Team of the Weekend
After each round of Premier League fixtures, ESPN FC brings you its Team of the Weekend. Selected by our panel of experts, 11 of Saturday''s star performers, along with a manager, are carefully chosen. Do you agree or disagree?
You can have your say on those picked or overlooked in the comments section at the foot of the article or on Twitter using the hashtag #TOTW. Plus, tune in to Monday's "ESPN FC" (5:30 p.m. ET, ESPN2) for further reaction.

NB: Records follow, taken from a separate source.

Estimates, from a fitted model

For each compound: ML-estimated cell parameter a [Angstrom]; ML-estimated atomic volume [Å³ per atom]; ML-estimated melting point T_m [kelvin]
Cr<sub>3</sub>Pb<sub>5</sub>Br<sub>19</sub> (chromium lead bromide) (space group I4cm, tetragonal) is 9.79 30.3 710
YP<sub>3</sub> (yttrium phosphide) (space group Pm-3m, cubic) is 6.48 19.17 1400
NiAsPt (space group P4/nmm, tetragonal) is 4.067 13.83 1200
KCoAs3O9 (space group P-6c2) is 6.63 13.94 1200
SrTi<sub>4</sub>(FeO<sub>4</sub>)<sub>3</sub> (space group Im-3, cubic) is 6.41 10.59 1800
LiZnBN<sub>2</sub> (space group I4/mmm, tetragonal) is 4.225 11.51 1400
TaAlCu<sub>2</sub> intermetallic (space group Fm-3m, cubic) is 5.906 13.92 1500
PrTePt4 (space group P6/mmm) is 5.660 19.42 1900
LuAlCu intermetallic (space group P6<sub>3</sub>/mmc, hexagonal) is 6.122 18.17 1400
Cr<sub>3</sub>Fe<sub>3</sub>C (chromium iron carbide) (space group Fd-3m, cubic) is 10.99 10.62 1500
SrMo<sub>6</sub>O<sub>13</sub> (strontium molybdenum oxide) (space group R-3, rhombohedral) is 8.22 11.66 1700
ScKTe<sub>2</sub> (scandium potassium telluride) (space group R-3m, rhombohedral) is 4.267 32.0 1500
Sm3Mn2 (space group R-3) is 10.83 25.8 1000
MgYNiP<sub>2</sub> (magnesium yttrium nickel phosphide) (space group P3m1, trigonal) is 3.988 17.38 1600
MnAlIr<sub>2</sub> intermetallic (space group Fm-3m, cubic) is 6.066 13.79 2000
Sr7Ag3 (space group P63/mmc) is 9.47 40.3 810
potassium hexabromotitanate(IV) (space group Fm-3m, cubic) is 10.43 31.1 830
Mg1.9Zn0.1Si (space group Fm-3m) is 7.24 21.2 1300
YFePO (space group P4/nmm) is 3.783 14.80 1900
ZrIrIn (space group P63/mcm) is 7.56 18.98 1900
Nd<sub>9</sub>Sb<sub>5</sub>O<sub>5</sub> (space group P4/n, tetragonal) is 7.19 24.9 2000
Pr<sub>2</sub>AlSb<sub>3</sub> (praseodymium aluminum antimonide) (space group P-4m2, tetragonal) is 5.159 28.6 1600
TiBiRu intermetallic (space group F-43m, cubic) is 6.148 20.0 1500
Sr<sub>8</sub>Ga<sub>14.7</sub>Si<sub>27</sub>Ge<sub>4.3</sub> (space group Pm-3n, cubic) is 9.78 20.4 1100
* Ti3NbGa2N2 (P3m1): ML-r2SCAN visible light transmittance of a 10 nm film 20.0 %
* Mg4Ir3 (Cm, #8): ML-r2SCAN visible light transmittance of a 10 nm film 20.1 %
* CaAlSb (Cmcm, #63): ML-r2SCAN+rVV10 visible light transmittance of a 10 nm film 32.0 %
* Yb2CuGe6 (C2/m): ML-r2SCAN visible light transmittance of a 10 nm film 21.3 %
* Zr2CdZn2 (I4/mmm, #139): ML-r2SCAN visible light transmittance of a 10 nm film 26.8 %
* Sr6Ge2ON (P21/c, #14): ML-r2SCAN visible light transmittance of a 10 nm film 54.0 %
* NaRhTe2O8 (Cmmm, #65): ML-r2SCAN visible light transmittance of a 10 nm film 73.1 %
* Zr2Co3Ge (P63/mmc, #194): ML-r2SCAN visible light transmittance of a 10 nm film 17.0 %
* InHf5Se8 (R3m, #160): ML-r2SCAN visible light transmittance of a 10 nm film 60.0 %
* BaPt3Al2 (P6/mmm, #191): ML-r2SCAN visible light transmittance of a 10 nm film 38.4 %
* WPt4CuAl2 (R-3m): ML-r2SCAN visible light transmittance of a 10 nm film 23.9 %
* Sc6Ru7Mg16 (Fm-3m, #225): ML-r2SCAN visible light transmittance of a 10 nm film 25.5 %
* Ti6PdP2 (P-62m): ML-r2SCAN visible light transmittance of a 10 nm film 21.9 %
* SrFe8Ni2IrRh (R-3m, #166): ML-r2SCAN visible light transmittance of a 10 nm film 21.1 %
* Ge2MgZn3 (P-3m1): ML-r2SCAN visible light transmittance of a 10 nm film 10.8 %
* Sc13Ag3 (P-6m2, #187): ML-r2SCAN visible light transmittance of a 10 nm film 30.2 %
* HfTiNi (Cmcm, #63): ML-r2SCAN visible light transmittance of a 10 nm film 21.1 %
* La5PTe5 (C2/m, #12): ML-r2SCAN+rVV10 visible light transmittance of a 10 nm film 66.0 %
* PtZnGa (F-43m, #216): ML-r2SCAN visible light transmittance of a 10 nm film 41.0 %
* BaTi2Si2 (C2/m, #12): ML-r2SCAN visible light transmittance of a 10 nm film 29.1 %
* ScCu3 (Imm2, #44): ML-r2SCAN visible light transmittance of a 10 nm film 30.3 %
* Sr3Al8Ag8Au3 (R3m, #160): ML-r2SCAN visible light transmittance of a 10 nm film 28.5 %
* Mg2Cu2Pd (P6/mmm, #191): ML-r2SCAN visible light transmittance of a 10 nm film 39.1 %
* LaAg2Cu2 (P4/nmm): ML-r2SCAN visible light transmittance of a 10 nm film 39.9 %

ML estimates for possibly hypothetical materials (not calculations):

With an ML model of the study of adsorption in HSE06 (starting from r2SCAN's structures), we obtain for the (112̄3) surface of Ru₄RhGaAl₄ (R3m) a hybrid-DFT (HSE06) adsorption energy for *H of -0.8 eV.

Goalkeeper: Saturday afternoon at the Cardiff City Stadium was not an occasion for the lily livered. Thankfully for Ole Gunnar Solskjaer, David Marshall would repel any such accusations in the same authoritative fashion with which he deals with attempts on his goal. Despite being less busy than his counterpart Maarten Stekelenburg, Marshall had to be alert several times, most notably when turning away Lewis Holtby's volley. As Gab Marcotti surmises: “When Cardiff get points, it's often because he makes a difference." Steve Nicol was also a supportive observer.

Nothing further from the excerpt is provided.